How can I show that the "binary digit maps" $b_i : [0,1) \to \{0,1\}$ are i.i.d. Bernoulli random variables?
Let $N\in\mathbb{N}$ be arbitrary. It suffices to show that $\left(b_{1},\dots,b_{N}\right)$ is an $N$-tuple of independent Bernoulli variables. For each $n\in\left\{ 1,\dots,N\right\} $, we have $$ \left[0,1\right)=\biguplus_{\ell=1}^{2^{n}}\left[\left(\ell-1\right)\cdot2^{-n},\ell\cdot2^{-n}\right) $$ and the random variable $b_{n}$ is constant on each of the intervals $$ \left[\left(\ell-1\right)\cdot2^{-n},\ell\cdot2^{-n}\right)=\biguplus_{j=\left(\ell-1\right)\cdot2^{N-n}}^{\ell\cdot2^{N-n}}\left[\left(j-1\right)\cdot2^{-N},j\cdot2^{-N}\right). $$ More precisely, we have $$ b_{n}\equiv\left(\left(\ell-1\right)\,{\rm mod}\,2\right)\qquad\text{ on }\left[\left(\ell-1\right)\cdot2^{-n},\ell\cdot2^{-n}\right)\qquad\left(\dagger\right) $$ and hence $$ b_{n}\equiv\left(\left(\ell-1\right)\,\mod\,2\right)\qquad\text{ on }\left[\left(j-1\right)\cdot2^{-N},j\cdot2^{-N}\right)\qquad\text{ if }\left(\ell-1\right)\cdot2^{N-n}\leq j\leq\ell\cdot2^{N-n}. $$
Observe the for each $j\in\left\{ 1,\dots,2^{N}\right\} $, there is some $\ell\in\left\{ 1,\dots,2^{n}\right\} $ such that $\left(\ell-1\right)\cdot2^{N-n}\leq j\leq\ell\cdot2^{N-n}$. This easily implies that the map $$ f:\left(b_{i},\dots,b_{N}\right):\left[0,1\right)\to\left\{ 0,1\right\} ^{N} $$ is constant on each of the $2^{N}$ intervals $\left[\left(j-1\right)\cdot2^{-N},j\cdot2^{-N}\right)$ for $j\in\left\{ 1,\dots,2^{N}\right\} $.

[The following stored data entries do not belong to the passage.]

ML-r²SCAN+rVV10 gives amorphous Ge47Ni36Ta17 oxide (remark: a learned potential made the glass) a density of 5.3 g cm⁻³. ML-r²SCAN+rVV10 gives amorphous Y40Ga10Se50 (remark: a learned potential made the glass) a density of 5.1 g cm⁻³. ML-r²SCAN+rVV10 gives amorphous Ga46Ge23S31 (remark: a learned potential made the glass) a density of 4.4 g cm⁻³. ML-r²SCAN+rVV10 gives amorphous W0.71Ti0.29O2.71 (remark: a learned potential made the glass) a density of 5.1 g cm⁻³. ML-r²SCAN+rVV10 predicts that amorphous Ta0.41Ti0.29Zr0.2W0.1O2.305 (remark: a learned potential made the glass) has a density of 6.2 g cm⁻³. ML-r²SCAN+rVV10 predicts that amorphous Zr0.21Si0.29Te0.42S0.08 (remark: a learned potential made the glass) has a density of 4.6 g cm⁻³. ML-r²SCAN+rVV10 predicts that amorphous Ge0.46Si0.17Sb0.37 (remark: a learned potential made the glass) has a density of 5.3 g cm⁻³. ML-r²SCAN+rVV10 gives amorphous In0.93Mg0.04Pb0.03O1.47 (remark: a learned potential made the glass) a density of 6.8 g cm⁻³.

A fitted model's guesses for possibly hypothetical materials

- Al6ZnCoPd4 (P2_1/m): ML-DFT (r2SCAN) plasma energy 4.9 eV
- Ca8Pd3Pt7Pb4 (P-62m): ML-DFT (r2SCAN) plasma energy 3.0 eV
- Zr4ZnNi3BMo2 (P4/mmm): ML-DFT (r2SCAN) plasma energy 3.0 eV
- Ca2Ir3AuGa4 (P-4m2): ML-DFT (r2SCAN) plasma energy 4.0 eV
- MnNiIrZn (I-4m2): ML-DFT (r2SCAN) plasma energy 3.0 eV
- V3Si2GeRu3 (P-31m): ML-r2SCAN, from the Fermi surface mean free-carrier plasma frequency ωpl 2.5 eV
- Sn4SeS5 (C2/m): ML-r2SCAN+rVV10 plasma energy 2.6 eV
- Mg6Zr8Be3CuNi6Rh18 (R-3m): ML-DFT (r2SCAN) plasma energy 2.7 eV
- SrAuHg4 (P-6): ML-r2SCAN, from the Fermi surface mean free-carrier plasma frequency ωpl 4.0 eV
- Ra2EuGd6O12 (R-3): ML-DFT (r2SCAN) plasma energy 0.5 eV
- BaAs4 (I4/mmm): ML-DFT (r2SCAN) plasma energy 4.4 eV
- Pr6YMg2ZnCu (I4/mmm): ML-DFT (r2SCAN) plasma energy 2.6 eV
# Approximate values from a learned model for possibly hypothetical materials (not calculations)

ML-HSEsol run on orthorhombic CaBrI (Fmm2) finished: high-frequency dielectric constant ε_∞ = 3.3
ML-r²SCAN+rVV10 run on a-Al0.74Si0.18Na0.08O1.51 (remark: a learned potential made the glass) finished: Young's modulus E = 122 GPa
ML-DFT-HSE06 run on monoclinic SrAl4O7 (C2/c), O self-interstitial (remark: further charges may be stable) finished: acceptor ionization energy (0/-) = 2.4 eV
ML-r²SCAN+rVV10 with HSE06 band edges run on molybdenum disilicide (110)/MoSSe monolayer (Se side down) junction (remark: this method failed a lab check) finished: Schottky barrier to the conduction band = 0.7 eV
ML-r²SCAN+U and HSE06 run on triclinic MgMnBi2O6 (P1) finished: static dielectric constant κ = 42
ML-DFT-r2SCAN run on tetragonal BaSc3SbAs7Pt12 (I4/mmm) finished: intraband plasma energy at the r2SCAN level = 3.1 eV
ML-r²SCAN+rVV10 with HSE06 band edges run on Fm-3m Au(111) on P3121 AlPO4(0001) (remark: this method failed a lab check) finished: Schottky barrier to the conduction band = 4.1 eV
ML-DFT-r2SCAN run on monoclinic SrPd2S4 (P21/m) finished: conduction-band effective mass = 0.7 m0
Within ML-DFT (r2SCAN), Ni<sub>13</sub>Ca<sub>4</sub>C<sub>4</sub> (space group Cmmm) is found to have a bulk modulus of 141 GPa.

A fitted model's guesses for possibly hypothetical materials.

ML-r2SCAN+rVV10 gives KLiPbCl6 (potassium lithium lead chloride) [#149] an electron effective mass m* of 1.40 m_e.
ML-DFT-r2SCAN predicts that CuMgOF2 [Cc] has an electron effective mass m* of 8.4 m_e.
ML-r2SCAN+rVV10 gives Sr2PH [#166] an electron effective mass m* of 0.64 m_e.
ML-r2SCAN+rVV10 gives Rb2MgSiSe4 [#10] an electron effective mass m* of 0.46 m_e.
ML-r2SCAN+rVV10 gives RbAs4O6Br [#191] an electron effective mass m* of 0.61 m_e.
ML-r2SCAN+rVV10 predicts that RbAuPaSb3 (rubidium gold protactinium antimonide) [#63] has an electron effective mass m* of 6.0 m_e.
ML-r2SCAN+rVV10 gives La2AlSe5 (lanthanum aluminum selenide) [#14] an electron effective mass m* of 1.38 m_e.
ML-r2SCAN+U gives CdNi8Co3(PO4)8 [#1] an electron effective mass m* of 28 m_e.
ML-DFT-r2SCAN predicts that Ca4TeS3 [#12] has an electron effective mass m* of 0.43 m_e.
ML-DFT-r2SCAN gives HoPtF7 (holmium platinum fluoride) [#14] an electron effective mass m* of 5.5 m_e.
ML-DFT-r2SCAN gives KS3 [I-43d] an electron effective mass m* of 1.88 m_e.
ML-DFT-r2SCAN gives MgHgZn2Se4 (magnesium mercury zinc selenide) [#82] an electron effective mass m* of 0.132 m_e.
ML-r2SCAN+rVV10 gives K3Tl7AgI13 [P21/c] an electron effective mass m* of 0.73 m_e.
ML-r2SCAN+rVV10 gives K3Al2P3 (potassium aluminum phosphide) [#11] an electron effective mass m* of 0.72 m_e.
ML-r2SCAN+rVV10 predicts that Ba(ClO4)2 [Fddd] has an electron effective mass m* of 0.64 m_e.
ML-r2SCAN+rVV10 predicts that CsHBrCl [Cm] has an electron effective mass m* of 0.43 m_e.
ML-r2SCAN+rVV10 predicts that Na3NbSeS3 [#12] has an electron effective mass m* of 2.02 m_e.
ML-DFT-r2SCAN predicts that CoSb2O4 [P42/mbc] has an electron effective mass m* of 1.08 m_e.
ML-DFT-r2SCAN predicts that Rb2BeSiO4 [#124] has an electron effective mass m* of 0.46 m_e.
ML-r2SCAN+U+rVV10 predicts that PbCd2Br6 (lead cadmium bromide) [#12] has an electron effective mass m* of 0.54 m_e.
ML-r2SCAN+rVV10 predicts that Sb2O2(SeO3) [#48] has an electron effective mass m* of 0.92 m_e.
ML-DFT-r2SCAN predicts that AlHPo [#187] has an electron effective mass m* of 0.211 m_e.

We finally observe that $f$ is surjective, because for $k:=\left(k_{1},\dots,k_{N}\right)\in\left\{ 0,1\right\} ^{N}$ arbitrary, we can set $$ x:=\sum_{\ell=1}^{N}k_{\ell}2^{-\ell}+\sum_{\ell=N+1000}^{\infty}2^{-\ell}\in\left[0,1\right). $$ Then the right hand side of the above equation directly yields the infinite binary expansion of $x$ and hence $b_{n}\left(x\right)=k_{n}$ for all $n\in\left\{ 1,\dots,N\right\} $, which means $f\left(x\right)=k$.
As the cardinality $\left|\left\{ 0,1\right\} ^{N}\right|=2^{N}$ is equal to the cardinality $$ 2^{N}=\left|\left\{ 1,\dots,2^{N}\right\} \right|=\left|\left\{ \left[\left(j-1\right)\cdot2^{-N},j\cdot2^{-N}\right)\,\mid\, j\in\left\{ 1,\dots,2^{N}\right\} \right\} \right|, $$ this implies that for each $k=\left(k_{1},\dots,k_{N}\right)\in\left\{ 0,1\right\} ^{N}$, there is a unique $j_{k}\in\left\{ 1,\dots,2^{N}\right\} $ such that $f\equiv k$ on $\left[\left(j_{k}-1\right)\cdot2^{-N},j_{k}\cdot2^{-N}\right)$. But this ensures \begin{eqnarray*} \lambda\left(\left\{ x\in\left[0,1\right)\,\mid\, b_{1}\left(x\right)=k_{1},\dots,b_{N}\left(x\right)=k_{N}\right\} \right) & = & \lambda\left(\left[\left(j_{k}-1\right)\cdot2^{-N},j_{k}\cdot2^{-N}\right)\right)\\ & = & 2^{-N}\\ & = & \prod_{j=1}^{N}\lambda\left(\left\{ x\in\left[0,1\right)\,\mid\, b_{j}\left(x\right)=k_{j}\right\} \right), \qquad (1) \end{eqnarray*} where the last equality is due to $\left(\dagger\right)$, which implies $$ \left\{ x\in\left[0,1\right)\,\mid\, b_{j}\left(x\right)=0\right\} =\biguplus_{\ell=0}^{2^{j-1}-1}\left[2\ell\cdot2^{-j},\left(2\ell+1\right)\cdot2^{-j}\right) $$ and hence $$ \lambda\left(\left\{ x\in\left[0,1\right)\,\mid\, b_{j}\left(x\right)=0\right\} \right)=\sum_{\ell=0}^{2^{j-1}-1}\lambda\left(\left[2\ell\cdot2^{-j},\left(2\ell+1\right)\cdot2^{-j}\right)\right)=2^{-j}\cdot2^{j-1}=\frac{1}{2} \qquad (2) $$ as well as $$ \lambda\left(\left\{ x\in\left[0,1\right)\,\mid\, b_{j}\left(x\right)=1\right\} \right)=1-\lambda\left(\left\{ x\in\left[0,1\right)\,\mid\, b_{j}\left(x\right)=0\right\} \right)=\frac{1}{2}. \qquad (3) $$ In summary, equations (1)-(3) establish the claim.